In computer vision, learning correspondence is a pivotal and fundamental challenge with far-reaching applications. Correspondence encapsulates a measure of similarity between disparate entities, spanning images, videos, and texts. As deep neural networks have demonstrated significant success in computer vision over the past few years, inferring correspondence has been posed as a representation learning task. We learn useful feature representations and infer correspondence with deep neural networks. In this thesis, we undertake the task of learning various types of correspondence and exploring their applications.
First, we consider acquiring dense low-level correspondence between successive video frames, where optical flow represents temporal pixel-level correspondences. Within the landscape of deep optical flow estimation methodologies, the cost volume emerges as a linchpin, encoding the vital pixel-level correlation information. Our contribution comes as a learnable cost volume (LCV) layer, leveraging a positive definite kernel matrix and optimizing its learning through Cayley representations. The proposed LCV is a lightweight module and can be easily plugged into existing models to replace the conventional cost volume. It reduces flow estimation errors and improves the model's robustness against illumination variations, noise, and adversarial input perturbations.
Second, we delve into semantic correspondence across distinct images, a task more challenging than optical flow estimation. Here, we confront the complexities stemming from vast variations in appearance, scale, and pose, even among objects in the same category. We introduce an affinity matrix to represent semantic similarity between images. Our novel approach harnesses multi-level contrastive learning for semantic matching. It leverages image-level contrastive learning to guide convolutional features in locating correspondence between similar objects. Further, we enhance performance through pixel-level cross-instance cycle consistency. This methodology outperforms prevailing approaches in this domain.

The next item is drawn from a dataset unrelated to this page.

Computed values

DFT (LDA) run on Ge₂STe in #26, sheet, 4 layers thick (remark: doubtful) finished: electron band mass = 0.18 mₑ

Finally, we explore the correspondence between images and text, crucial in vision-language foundation models bridging disparate modalities. These models employ visual and textual encoders, mapping both modalities into a shared embedding space. While pretrained representations from extensive data yield impressive zero-shot performance in tasks like image classification, their potential wanes when dealing with few examples per category. To address this challenge, we propose a category name initialization method that initializes the visual classification head with text embeddings of category names. Extensive experimental results show that the category name initialization method propels our model to achieve state-of-the-art results in various few-shot image classification benchmarks.